By understanding that, the solution to our problem is straightforward - saving our models with specific device placement during training. A quick illustration of how that looks:

/GPU:0 will be used to train and save model 0, 4, 8
/GPU:1 will be used to train and save model 1, 5, 9
/GPU:2 will be used to train and save model 2, 6, 10
/GPU:3 will be used to train and save model 3, 7, 11

with tf.device('/GPU:0'):
// train and save model 0, model 4, model 8

with tf.device('/GPU:1'):
// train and save model 1, model 5, model 9

with tf.device('/GPU:2'):
// train and save model 2, model 6, model 10

with tf.device('/GPU:3'):
// train and save model 3, model 7, model 11

Now that each model graph has a specific device placement, Tensorflow Serving, when loading the models, will honor the device placement request, and only load the model on the specific GPU device.

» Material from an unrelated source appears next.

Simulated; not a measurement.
{"material": "amorphous Ge₀.₉Ta₀.₁O₂.₀₅ on GaN", "family": "amorphous insulators on GaN and silicon carbide", "design": {"channel": "GaN", "host": "Ge", "guest": "Ta", "share": 0.1, "nitrogen": 0}, "what": "one periodic stack of amorphous Ge₀.₉Ta₀.₁O₂.₀₅ and GaN(0001), with two interfaces", "formula": "Ga120Ta4Ge35H18N120O89", "method": "Quenched from the melt with the learned potential PET-MAD, and partly relaxed in r²SCAN with the channel's inner planes held. The barriers use this stack's line-up, HSE06 edges for the channel, and dielectric-dependent PBE0 edges for the vibrating glass. The channel is two mirrored halves, whose backs are capped with hydrogen and face each other across a gap.", "check_against_measurements": {"summary": "Barriers for holes were compared with 18 photoemission values from three groups, mostly of simple oxides on GaN. A change of insulator within one group's values was 0.63 eV off, against 1.03 eV for predicting no change, but among the metal oxides alone it was hardly better than predicting no change. Barriers for electrons failed the same check (1.6 eV off, no better than no change), and oxynitrides, the interface's own dipole and the other properties are unchecked.", "properties": {"barrier for holes": {"bar": "missed, with an error in a change of 0.63 eV, where 0.5 was allowed and predicting no change gives 1.03", "least_change_taken_as_resolved": "0.65 eV"}}, "failed": {"barrier for electrons": "an error in a change of 1.63 eV, against a bar of 0.50 and 1.60 for predicting no change"}}, "known_limit": "Against 12 measured cases on GaN and SiC, ten of this method's conduction edges were within about 0.8 eV, as often high as low. MgO's was about 3 eV too low, and that of an oxide of Al and Ti 1.5 eV too high. So a change in the barrier for electrons between insulators was no better than predicting none.", "caveats": ["By our own rule, a cell is partly crystallised if its cations' strongest Bragg peak is over half a perfect crystal's. Glassy ones have 0.15 to 0.4 of it, and some lie between.", "The hybrid's gaps of these glasses can miss those of real films by about 2 eV either way. Silica's is 9.9 eV against a measured 8.9 (Afanas'ev and Stesmans, 2000), and MgO's barriers on GaN are 2.3 eV for holes and 0.1 for electrons, against a measured 1.2 and 2.8 (Supardan and colleagues, 2019)."], "quench_ps": 14.4, "partly_crystallised": false, "strongest_bragg_peak_of_the_cations": 0.228, "barriers_ev": {"electrons": 1.192, "holes": 2.289}, "r2scan_gap_at_one_k_point_ev": 2.419, "largest_force_left_ev_angstrom": 0.081, "structure_from_learned_potential": {"lattice_angstrom": [[9.567, 5.524, 0.0], [-9.567, 5.524, 0.0], [0.0, 0.0, 48.362]], "sites_fractional": [["Ga", 0.0024, 0.5004, 0.5779], ["Ga", 0.1718, 0.8307, 0.5835], ["Ga", 0.0052, 0.0013, 0.5811], ["Ga", 0.1654, 0.3355, 0.5791], ["Ga", 0.3338, 0.674, 0.5836], ["Ga", 0.3341, 0.1647, 0.5798], ["Ga", 0.4977, 0.5002, 0.5794], ["Ga", 0.6702, 0.8339, 0.5788], ["Ga", 0.4948, 0.9894, 0.5846], ["Ga", 0.6667, 0.3311, 0.5732], ["Ga", 0.8357, 0.6704, 0.5799], ["Ga", 0.8327, 0.1643, 0.5777], ["N", 0.1662, 0.6663, 0.5668], ["N", 0.3362, 0.9998, 0.5676], ["N", 0.1683, 0.1685, 0.5675], ["N", 0.332, 0.504, 0.5669], ["N", 0.5051, 0.8327, 0.5674], ["N", 0.4998, 0.332, 0.5666], ["N", 0.6657, 0.6653, 0.5666], ["N", 0.8376, 0.9988, 0.5665], ["N", 0.665, 0.1641, 0.5663], ["N", 0.833, 0.5014, 0.567], ["N", 0.0038, 0.8348, 0.567], ["N", 0.9993, 0.3325, 0.5651], ["Ga", 0.1682, 0.6683, 0.5269], ["Ga", 0.3337, 0.9988, 0.5275], ["Ga", 0.1664, 0.1664, 0.5268], ["Ga", 0.3328, 0.5018, 0.527], ["Ga", 0.4999, 0.833, 0.5273], ["Ga", 0.4981, 0.3329, 0.5257], ["Ga", 0.6665, 0.6667, 0.5264], ["Ga", 0.8343, 0.9992, 0.5263], ["Ga", 0.6654, 0.1637, 0.5259], ["Ga", 0.8349, 0.5019, 0.5257], ["Ga", 0.0018, 0.8342, 0.5271], ["Ga", 0.0006, 0.3334, 0.5257], ["N", 0.0, 0.5, 0.5132], ["N", 0.1667, 0.8333, 0.5132], ["N", 0.0, 0.0, 0.5132], ["N", 0.1667, 0.3333, 0.5132], ["N", 0.3333, 0.6667, 0.5132], ["N", 0.3333, 0.1667, 0.5132], ["N", 0.5, 0.5, 0.5132], ["N", 0.6667, 0.8333, 0.5132], ["N", 0.5, 0.0, 0.5132], ["N", 0.6667, 0.3333, 0.5132], ["N", 0.8333, 0.6667, 0.5132], ["N", 0.8333, 0.1667, 0.5132], ["Ga", 0.0, 0.5, 0.4728], ["Ga", 0.1667, 0.8333, 0.4728], ["Ga", 0.0, 0.0, 0.4728], ["Ga", 0.1667, 0.3333, 0.4728], ["Ga", 0.3333, 0.6667, 0.4728], ["Ga", 0.3333, 0.1667, 0.4728], ["Ga", 0.5, 0.5, 0.4728], ["Ga", 0.6667, 0.8333, 0.4728], ["Ga", 0.5, 0.0, 0.4728], ["Ga", 0.6667, 0.3333, 0.4728], ["Ga", 0.8333, 0.6667, 0.4728], ["Ga", 0.8333, 0.1667, 0.4728], ["N", 0.1667, 0.6667, 0.4595], ["N", 0.3333, 1.0, 0.4595], ["N", 0.1667, 0.1667, 0.4595], ["N", 0.3333, 0.5, 0.4595], ["N", 0.5, 0.8333, 0.4595], ["N", 0.5, 0.3333, 0.4595], ["N", 0.6667, 0.6667, 0.4595], ["N", 0.8333, 1.0, 0.4595], ["N", 0.6667, 0.1667, 0.4595], ["N", 0.8333, 0.5, 0.4595], ["N", 0.0, 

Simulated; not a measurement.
{"formula": "K2AgAsBr6", "space_group": "R-3", "property": "Bader charges", "method": {"name": "r²SCAN+rVV10, with Bader's analysis of the density", "program": "our DFT code", "known_error": "In our tests on over 100 crystals, our DFT code's and VASP's mean charges of an element differed by 0.01 e in the median, and by about 0.3 e at most, in perchlorates, where our DFT code's match a calculation with all the electrons."}, "notes": ["A Bader charge is not an oxidation state: in a salt it's usually smaller, and in an alloy it also counts how the atoms share the space.", "Our own script averages the atoms' charges, and gives any maximum of the density on a bond between two like atoms of a non-metal or metalloid to those atoms.", "The remaining notes are on the crystal's structure and ground state.", "r²SCAN+rVV10 puts Cu's and Ag's filled d levels too high, so such a compound's gap is typically 1 to 2 eV too narrow, and can close."], "structure": {"cell": {"a": 7.643, "c": 17.87}, "sites": [["K", "6c", 0, 0, 0.2491], ["Ag", "3a", 0, 0, 0], ["As", "3b", 0, 0, 0.5], ["Br", "18f", 0.0133, 0.4352, 0.2505]], "relaxed_in": "r²SCAN+rVV10", "starting_structure": "a calculated one from the Alexandria database"}, "values": {"mean_charges_e": {"K": 0.87, "Ag": 0.55, "As": 1.02, "Br": -0.55}, "mean_basin_volumes_Å3": {"K": 23.3, "Ag": 19.0, "As": 15.9, "Br": 36.7}}, "ground_state": {"method": "r²SCAN+rVV10", "program": "our DFT code", "energy_above_hull_meV_per_atom": 15, "magnetic_order": "none"}, "notes_on_the_results": {"notes": ["The remaining notes are on the crystal's structure and ground state.", "The crystal's relaxation began in space group R3 with 10 atoms in the primitive cell, and ended within 0.03 Å of the higher symmetry of space group R-3."]}, "run_times": {"this_property": ["Our DFT code, r²SCAN+rVV10 single point with Bader charges (10 atoms, 5×5×5 k-mesh): 43 s on 4 vCPUs (Intel Xeon)."]}}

As a result of that, Tensorflow Serving will split the models across multiple GPUs. This helps us avoid Out-of-Memory problem and successfully starts the model server.

Final Words

Tensorflow Serving is a great tool to serve machine learning models in production. While we hope that the tool gets improved and updated soon to natively support serving multiple large models across multiple GPUs, hopefully the solution I shared here can get you unblocked and also keep using Tensorflow Serving for your production serving system.